Task description — According to the fly rod discussion, which river does the person planning to build a saltwater rod intend to fish for steelhead?

Reading text —
>>
On a related note, over the Winter I'll be building a rod for general saltwater use, and I'd like to get the details ironed out now for the kind gift-giver that will be supplying the materials. I'll be fishing from shore nearly 100% of the time, going for all of our in-shore gamefish. I typically fish patterns tied on size 2/0 or smaller, and want something that won't tire my arm excessively from casting alone. So my question is, 8-wt., 9-wt., or 10-wt.? My preliminary desire is for the 8-wt., though some more experienced guys might say it's not strong enough to subdue fish quickly. Let me also say that most of the fish I catch are less than 15-lbs., so I question whether a heavier outfit than an 8-wt. is truly needed. Additionally, I plan to hit the Salmon River in future for steelhead, and would like the rod to be useful for that fishery, also. Your thoughts, please.

Also, has anyone looked into the new TFO series of rods with Lefty's name on them?
Just my personal opinions:

I believe that your line-weight should be dictated by your maximum fly size, tempered with the size and strength of the fish you are pursuing.

I personally prefer a 9-weight for flies to 2/0, finding most of them a bit much for an 8-weight, but others may disagree.

IMHO A 10' one-handed fly rod is about the worst recommendation you could make for someone who wants a rod that can be cast all day without tiring. Have you ever cast one of those things? Even most pro tournament casters will tell you that it is extremely difficult to cast a one-hander of much more than 9'6" in length.
<<
Data supplied —
>>
Relaxed structures: R-3m NaInSe2(01-12) on I-4 Cu2ZnSnS4(001)

2 cells of NaInSe2(01-12) on 2 of Cu2ZnSnS4(001), with [2-1-10] along [110]; the film is strained by +5.0% and −4.1% in the plane and +0.4% along its normal. The learned potential PET-MAD placed the film on the substrate, for up to three pairs of terminations. DFT then relaxed up to 6 Å on each side of the interface, with the rest of the substrate held and the rest of the film rigid, and the same atoms of each slab alone.

The interface (20 Cu, 14 In, 14 Na, 40 S, 28 Se, 10 Sn and 10 Zn atoms), relaxed in r2SCAN+rVV10:
136
Lattice="5.3958 5.3958 0 -5.3958 5.3958 0 0 0 64" pbc="T T F"
Sn -2.011 4.812 6.693
Cu -0.123 2.827 7.612
S 1.45 4.235 7.811
S 3.944 6.588 7.812
S -4.053 4.078 7.913
S -1.204 6.821 7.894
Zn 2.673 2.724 8.983
Cu 0.039 0.102 9.084
Cu -0.026 5.345 9.145
Zn 2.616 7.963 9.068
S 4.023 4.155 10.428
S -1.45 4.073 10.499
S 1.371 6.588 10.518
S -3.949 6.685 10.483
Sn 0.007 2.693 11.825
Sn -0.009 8.102 11.809
Cu -2.689 5.389 11.867
Cu 2.738 5.356 11.861
S -3.968 4.091 13.259
S 1.427 4.091 13.259
S -1.427 6.701 13.259
S 3.968 6.701 13.259
Zn 0 0 14.559
Cu -2.698 2.698 14.559
Cu 2.698 2.698 14.559
Zn 0 5.396 14.559
S 1.305 1.427 15.859
S -1.305 3.968 15.859
S 1.305 6.823 15.859
S -1.305 9.364 15.859
Cu 0 2.698 17.251
Sn -2.698 5.396 17.251
Sn 2.698 5.396 17.251
Cu 0 8.094 17.251
S -1.27 1.393 18.643
S 1.27 4.003 18.643
S -1.27 6.789 18.643
S 1.27 9.399 18.643
Cu 0 0 19.943
Zn -2.698 2.698 19.943
Zn 2.698 2.698 19.943
Cu 0 5.396 19.943
S -1.393 4.125 21.243
S 4.003 4.125 21.243
S -4.003 6.666 21.243
S 1.393 6.666 21.243
Sn 0 2.698 22.636
Cu -2.698 5.396 22.636
Cu 2.698 5.396 22.636
Sn 0 8.094 22.636
S -3.968 4.091 24.028
S 1.427 4.091 24.028
S -1.427 6.701 24.028
S 3.968 6.701 24.028
Zn 0 0 25.328
Cu -2.698 2.698 25.328
Cu 2.698 2.698 25.328
Zn 0 5.396 25.328
S 1.305 1.427 26.628
S -1.305 3.968 26.628
S 1.305 6.823 26.628
S -1.305 9.364 26.628
Cu 0.029 2.726 27.922
Sn 2.704 5.401 28.003
Cu -0.026 8.065 28.05
Sn -2.69 5.406 28.116
S -1.224 1.439 29.272
S 1.223 4.015 29.321
S 1.22 9.344 29.485
S -1.248 6.85 29.562
Cu 5.275 5.385 30.672
Zn 2.704 7.972 30.68
Zn 2.634 2.883 30.78
Cu 0.113 5.42 30.796
S -4.014 6.66 31.936
S -1.325 3.982 31.96
S 3.526 4.713 31.999
S 1.94 6.184 32.017
Cu -2.167 5.817 32.855
Sn -0.375 2.201 33.429
Se 1.336 4.015 34.495
Se -1.007 7.065 34.486
Na 3.227 5.917 35.293
Na 0.865 8.95 35.647
In -0.357 5.105 36.173
In -2.967 7.72 36.174
Se -2.776 5.301 37.303
Se 1.252 6.637 37.731
Se -1.439 9.328 37.729
Se 0.168 2.845 37.76
Na -2.243 3.134 39.284
In 1.772 4.46 39.298
Na -4.935 5.828 39.286
In -0.813 7.27 39.4
Se -0.325 5.07 40.92
Se -3.023 7.767 40.92
Se 3.426 6.087 41.009
Se 0.728 8.785 41.009
Na -0.068 2.61 42.606
Na -2.766 5.307 42.606
In 1.281 6.656 42.606
In -1.417 9.354 42.606
Se 1.833 4.529 44.203
Se -0.865 7.227 44.203
Se -2.51 2.848 44.293
Se -5.208 5.546 44.293
Na -0.609 4.767 45.889
In 3.439 6.115 45.889
Na -3.307 7.465 45.889
In 0.741 8.813 45.889
Se 1.292 6.686 47.486
Se -1.406 9.384 47.486
Se -0.353 2.308 47.576
Se -3.05 5.006 47.576
In -2.498 2.877 49.172
Na 1.549 4.226 49.173
In -5.196 5.575 49.172
Na -1.149 6.924 49.173
Se 3.449 6.146 50.77
Se 0.751 8.844 50.77
Se -0.893 4.465 50.859
Se -3.591 7.163 50.859
In -0.325 2.345 52.442
In -3.023 5.043 52.442
Na 0.934 6.309 52.489
Na -1.764 9.007 52.489
Se -2.57 2.805 53.908
Se -5.268 5.502 53.908
Se 1.266 3.928 54.348
Se -1.432 6.626 54.348
Na 3.263 5.937 55.722
Na 0.565 8.635 55.722
In -1.172 4.217 55.77
In -3.87 6.915 55.77
Se -0.407 2.289 57.332
Se -3.105 4.987 57.332

The strained slab of R-3m NaInSe2(01-12) alone (14 In, 14 Na and 28 Se atoms), relaxed in r2SCAN+rVV10:
56
Lattice="5.3958 5.3958 0 -5.3958 5.3958 0 0 0 36" pbc="T T F"
Se 1.902 4.588 6.552
Se -0.796 7.286 6.552
In -0.002 5.384 8.127
Na 3.648 6.343 8.128
In -2.7 8.082 8.127
Na 0.95 9.041 8.128
Se 0.269 2.971 9.559
Se -2.429 5.669 9.559
Se 1.394 6.789 9.978
Se -1.303 9.487 9.978
Na -2.108 3.282 11.393
In 1.836 4.539 11.44
Na -4.806 5.98 11.393
In -0.862 7.237 11.44
Se 2.403 2.417 13.025
Se -0.295 5.115 13.025
Se 3.456 6.133 13.115
Se 0.759 8.831 13.115
Na -0.038 2.655 14.712
Na -2.736 5.353 14.712
In 1.311 6.702 14.712
In -1.387 9.4 14.712
Se 1.863 4.575 16.309
Se -0.835 7.273 16.309
Se -2.48 2.894 16.399
Se -5.178 5.592 16.399
Na -0.579 4.813 17.995
In 3.469 6.161 17.995
Na -3.277 7.511 17.995
In 0.771 8.859 17.995
Se 4.02 4.034 19.592
Se 1.322 6.732 19.592
Se -0.323 2.354 19.682
Se -3.021 5.052 19.682
In -2.468 2.923 21.279
Na 1.579 4.272 21.279
In -5.166 5.621 21.279
Na -1.119 6.97 21.279
Se 3.479 6.191 22.875
Se 0.782 8.889 22.875
Se -0.863 4.511 22.965
Se -3.561 7.209 22.965
In -0.295 2.391 24.548
In -2.993 5.089 24.548
Na 0.964 6.355 24.595
Na -1.734 9.053 24.595
Se -2.54 2.85 26.014
Se -5.238 5.548 26.014
Se 1.296 3.974 26.454
Se -1.402 6.672 26.454
Na 3.293 5.983 27.828
Na 0.595 8.681 27.828
In 1.556 1.565 27.876
In -1.142 4.263 27.876
Se -0.377 2.334 29.438
Se -3.075 5.032 29.438

The interface (20 Cu, 14 In, 14 Na, 40 S, 28 Se, 10 Sn and 10 Zn atoms), relaxed in r2SCAN+rVV10:
136
Lattice="5.3958 5.3958 0 -5.3958 5.3958 0 0 0 64" pbc="T T F"
Cu 2.668 2.717 6.829
Zn 0.033 10.752 7.001
S -1.291 3.991 7.389
S 1.276 6.786 7.384
S 1.306 1.464 7.784
S -1.312 9.31 7.78
Cu -0.228 2.874 9.001
Sn -2.445 5.202 8.976
Sn 2.458 5.595 8.967
Cu 0.237 7.917 8.998
S -1.304 1.371 10.372
S 1.247 4.002 10.37
S -1.238 6.794 10.376
S 1.303 9.428 10.368
Zn 2.698 2.699 11.65
Zn -2.701 2.701 11.679
Cu 0.001 5.392 11.693
Cu 5.391 5.397 11.662
S -1.393 4.125 12.969
S 4.003 4.125 12.969
S -4.003 6.666 12.969
S 1.393 6.666 12.969
Sn 0 2.698 14.361
Cu -2.698 5.396 14.361
Cu 2.698 5.396 14.361
Sn 0 8.094 14.361
S -3.968 4.091 15.754
S 1.427 4.091 15.754
S -1.427 6.701 15.754
S 3.968 6.701 15.754
Zn 0 0 17.054
Cu -2.698 2.698 17.054
Cu 2.698 2.698 17.054
Zn 0 5.396 17.054
S 1.305 1.427 18.354
S -1.305 3.968 18.354
S 1.305 6.823 18.354
S -1.305 9.364 18.354
Cu 0 2.698 19.746
Sn -2.698 5.396 19.746
Sn 2.698 5.396 19.746
Cu 0 8.094 19.746
S -1.27 1.393 21.138
S 1.27 4.003 21.138
S -1.27 6.789 21.138
S 1.27 9.399 21.138
Cu 0 0 22.438
Zn -2.698 2.698 22.438
Zn 2.698 2.698 22.438
Cu 0 5.396 22.438
S -1.393 4.125 23.738
S 4.003 4.125 23.738
S -4.003 6.666 23.738
S 1.393 6.666 23.738
Sn 0 2.698 25.131
Cu -2.698 5.396 25.131
Cu 2.698 5.396 25.131
Sn 0 8.094 25.131
S -3.968 4.091 26.523
S 1.427 4.091 26.523
S -1.427 6.701 26.523
S 3.968 6.701 26.523
Cu 2.707 2.708 27.803
Zn 0.028 5.412 27.841
Zn 5.387 5.394 27.823
Cu 2.684 8.076 27.842
S 1.289 1.46 29.08
S -1.275 3.943 29.119
S -1.291 9.337 29.112
S 1.354 6.786 29.2
Sn -2.657 5.452 30.428
Cu -0.008 8.062 30.528
Cu 0.038 2.728 30.556
Sn 2.724 5.288 30.601
S 1.245 9.507 31.832
S -1.139 1.28 31.932
S -1.425 6.911 31.925
S 1.403 3.838 32.031
Cu -0.112 5.301 32.582
Zn -2.555 2.806 32.754
Na -3.864 6.566 33.478
Se 1.311 6.83 34.427
Se -1.663 4.364 34.483
Na -0.551 8.655 35.751
In 0.599 4.744 35.931
In -2.087 2.162 36.019
Se 0.485 2.207 36.751
Se 2.957 5.115 37.373
Se -0.834 6.203 37.69
Se 1.835 8.955 37.761
Na 2.568 2.741 39.026
Na -0.088 0.14 39.056
In 1.289 6.79 39.21
In -1.511 4.214 39.337
Se -1.98 1.986 40.819
Se 0.718 4.684 40.819
Se -3.033 5.701 40.909
Se -0.335 8.399 40.909
Na 0.462 2.224 42.506
Na 3.16 4.921 42.506
In -0.888 6.27 42.506
In 1.81 8.968 42.506
Se -1.439 4.143 44.103
Se 1.259 6.841 44.103
Se -2.492 7.858 44.193
Se 0.206 10.556 44.193
Na 1.002 4.381 45.789
In -3.045 5.729 45.789
Na 3.7 7.079 45.789
In -0.347 8.427 45.789
Se -3.596 3.602 47.386
Se -0.898 6.3 47.386
Se 0.746 1.922 47.476
Se 3.444 4.62 47.476
Na -1.155 3.84 49.073
Na 1.543 6.538 49.073
In -2.504 7.887 49.072
In 0.194 10.585 49.072
Se -3.056 5.76 50.669
Se -0.358 8.458 50.669
Se 1.287 4.079 50.759
Se 3.985 6.777 50.759
In 0.719 1.959 52.342
In 3.417 4.657 52.342
Na -0.54 5.923 52.389
Na 2.158 8.621 52.389
Se -2.432 7.814 53.808
Se 0.266 10.512 53.808
Se -0.873 3.542 54.248
Se 1.825 6.24 54.248
Na -2.869 5.551 55.622
Na -0.171 8.249 55.622
In -1.132 1.133 55.67
In 1.566 3.831 55.67
Se 0.801 1.903 57.232
Se 3.498 4.601 57.232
<<
Solution to this problem — The Salmon River